In contrast to the young singer Pagans, Auguste de Gas, sitting diagonally behind him, is a man marked by age. His posture is characterized by his upper body leaning forward, his head pointing downwards and his hands clasped together in front of his knees. The face is depicted in half profile. The ends of a gray moustache point downwards and a high forehead emphasizes the thinning hair. Edgar Degas depicts his father as an attentive listener looking down, lost in thought.[5] His role takes a back seat to that of the singer Pagan, who dominates this double portrait.[6]

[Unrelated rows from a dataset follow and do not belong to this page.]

{"formula": "NiSi2Th", "sg": "Cmcm", "xc": "BEEF-vdW", "net moment [μB/atom]": 0.0}
{"formula": "Co6Ge6Zr", "sg": "P6/mmm", "xc": "PBE", "net moment [μB/atom]": 0.0}
{"formula": "Ba2Cr2O8Sr", "sg": "P1", "xc": "r²SCAN+U", "net moment [μB/atom]": 0.2}
{"formula": "PbSO3", "sg": "Pnma", "xc": "r²SCAN+rVV10", "net moment [μB/atom]": 0.0}
{"formula": "Rb2S3Si", "sg": "C2/m", "xc": "r²SCAN+rVV10", "net moment [μB/atom]": 0.0}
{"formula": "CuKSe3Ti", "sg": "Cmc2_1", "xc": "r²SCAN", "net moment [μB/atom]": 0.0}
{"formula": "Ca2Cl6Pb", "sg": "P-6", "xc": "r²SCAN+rVV10", "net moment [μB/atom]": 0.0}
{"formula": "AuBrSe", "sg": "P2_1/m", "xc": "HSE06+D3", "net moment [μB/atom]": 0.0}
{"formula": "CoO6Pb2Ti", "sg": "I4mm", "xc": "r²SCAN+U", "remark": "the magnetic order is undecided", "net moment [μB/atom]": 0.0}
{"formula": "BiCsPb", "sg": "Cmc2_1", "xc": "r²SCAN", "net moment [μB/atom]": 0.0}
{"formula": "CuNiO4Sr2", "sg": "P4_2/mcm", "xc": "r²SCAN", "net moment [μB/atom]": 0.0}
{"formula": "Ni2Rh4Hg7Pb5", "sg": "Cm", "xc": "r²SCAN+rVV10", "net moment [μB/atom]": 0.0}
{"formula": "Hg3NbF6", "sg": "P-31m", "xc": "r²SCAN+rVV10", "net moment [μB/atom]": 0.0}
{"formula": "MgSb2As2", "sg": "P21/c", "xc": "r²SCAN", "net moment [μB/atom]": 0.0}
{"formula": "W2Zr", "sg": "Fd-3m", "xc": "r²SCAN", "net moment [μB/atom]": 0.0}
{"formula": "TiNiGe", "sg": "Pnma", "xc": "r²SCAN", "net moment [μB/atom]": 0.0}
{"formula": "AsCa6Sb3", "sg": "R-3c", "xc": "r²SCAN+rVV10", "net moment [μB/atom]": 0.0}
{"formula": "Co3Li2", "sg": "P4/nmm", "xc": "r²SCAN", "remark": "the magnetic order is undecided", "net moment [μB/atom]": 1.1}
{"formula": "NaNi3O6", "sg": "Cm", "xc": "r²SCAN", "remark": "the magnetic order is undecided", "net moment [μB/atom]": 0.1}
{"formula": "Mg8Mn2Si5", "sg": "I4/m", "xc": "r²SCAN+rVV10", "net moment [μB/atom]": 0.0}
{"formula": "CrPtSb", "sg": "F-43m", "xc": "r²SCAN", "net moment [μB/atom]": 0.0}
{"formula": "Ca3BN3", "sg": "P4/mmm", "xc": "PBE", "net moment [μB/atom]": 0.0}
{"formula": "BaSiAs2", "sg": "I-42d", "xc": "r²SCAN+rVV10", "net moment [μB/atom]": 0.0}
{"formula": "As3LiPt3Ti2", "sg": "Imm2", "xc": "r²SCAN", "net moment [μB/atom]": 0.0}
Calculated properties

orthorhombic W2Ru2CN (Imm2), on the lattice of Ti2Ru2CN by DFT-LDA => density of states N(E) averaged over approximately EF ± 0.2 eV 0.626 states/eV per atom
tetragonal TaPd2Ni (P4/mmm) by DFT (PBEsol) => density of states N(E) averaged over approximately EF ± 0.2 eV 1.619 states/eV per atom, ⟨vF⟩ 1.895 10⁵ m/s, spin polarisation near the Fermi level 9.12 %, highest spin magnetic moment among all atomic sites 0.117 μB
hexagonal VIrCo (P63/mmc) by HSE06 hybrid DFT => density of states N(E) averaged over approximately EF ± 0.2 eV 0.432 states/eV per atom, Hill shear modulus 172.4 GPa, VRH-averaged elastic modulus E 438.5 GPa, c11 566.0 GPa, c12 227.1 GPa, c13 174.1 GPa
Zr2MgAl (Cmmm), on the lattice of Zr2ZnAl by r2SCAN meta-GGA => density of states N(E) averaged over approximately EF ± 0.2 eV 0.761 states/eV per atom, free-carrier plasma energy averaged over all directions 4.050 eV, ρ × λ (directional average) 13.04 10⁻¹⁶ Ω m²
tetragonal MgAuP (P4/nmm) by r2SCAN meta-GGA => density of states N(E) averaged over approximately EF ± 0.2 eV 0.071 states/eV per atom
orthorhombic AgCuAl (Ama2) by HSE06 hybrid DFT => density of states N(E) averaged over approximately EF ± 0.2 eV 0.234 states/eV per atom
cubic tungsten carbide by HSE06 hybrid DFT => density of states N(E) averaged over approximately EF ± 0.2 eV 0.463 states/eV per atom
AuBrCl (P21/m) by HSE06+D3(BJ) => density of states N(E) averaged over approximately EF ± 0.2 eV 0.599 states/eV per atom
cubic ZrNbV4 (F-43m), -0.5% uniaxial strain along [111] by DFT (PBEsol) => density of states N(E) averaged over approximately EF ± 0.2 eV 1.716 states/eV per atom, E(ε) − E(0) 0.049 meV per atom, uniaxial stress (+ tensile, − compressive) -0.230 GPa
hexagonal TiMoTe4 (P-6m2) by r²SCAN+rVV10 => density of states N(E) averaged over approximately EF ± 0.2 eV 0.233 states/eV per atom
W4Al3 (I4/mmm) by r2SCAN meta-GGA => density of states N(E) averaged over approximately EF ± 0.2 eV 0.449 states/eV per atom
trigonal ZrSn2Se4Te2 (P3m1), +0.75% biaxial strain in the (0001) plane by r²SCAN+D3(BJ) => density of states N(E) averaged over approximately EF ± 0.2 eV 0.117 states/eV per atom, E(ε) − E(0) 0.943 meV per atom, mean in-plane normal stress in the tension-positive convention 0.718 GPa
rhombohedral molybdenum triboride (MoB3) (R-3m), +0.8% biaxial strain in the (0001) plane by HSE06 hybrid DFT => density of states N(E) averaged over approximately EF ± 0.2 eV 0.096 states/eV per atom, E(ε) − E(0) 2.213 meV per atom, mean in-plane normal stress in the tension-positive convention 4.931 GPa
B19 TiPd by OFR2 => density of states N(E) averaged over approximately EF ± 0.2 eV 1.101 states/eV per atom, ⟨vF⟩ 3.111 10⁵ m/s
hexagonal Nb4AlSiN2 (P-6m2) by HSE06 hybrid DFT => density of states N(E) averaged over approximately EF ± 0.2 eV 0.313 states/eV per atom
cubic MnRhPtSn (F-43m) by AM05 => density of states N(E) averaged over approximately EF ± 0.2 eV 0.743 states/eV per atom, ⟨vF⟩ 4.373 10⁵ m/s, spin polarisation near the Fermi level -28.09 %, highest spin magnetic moment among all atomic sites 3.814 μB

While Edgar Degas rendered the faces, hands, and guitar with precise descriptions, other areas of the painting are executed in a fleeting style.[7] The room in which the two sitters are standing is only partially visible. The wooden floor is outlined with horizontal brushstrokes in iridescent shades of brown and gray. Pagans' wooden chair, with its legs and cross-bracing, stands on it. Father de Gas may be sitting on a piano bench or stool, but no such furniture is visible in the painting, as Pagans have obscured this area. Behind the two figures is a dark grand piano, the keyboard of which extends to the edge of the picture to the right of Auguste de Gas. Behind Father de Gas, an open music book on the piano's music stand frames the sitter's head. More music lies on the closed piano lid at the left edge of the picture. Above the musical instrument is a reddish-brown painted wall on which hangs two framed pictures cut off by the top edge of the painting. The two pictures are poorly executed and do not reveal the subject. Light falls on the scene from an unknown source, creating highlights on the guitar and the foreheads, cheeks, and hands of the two sitters.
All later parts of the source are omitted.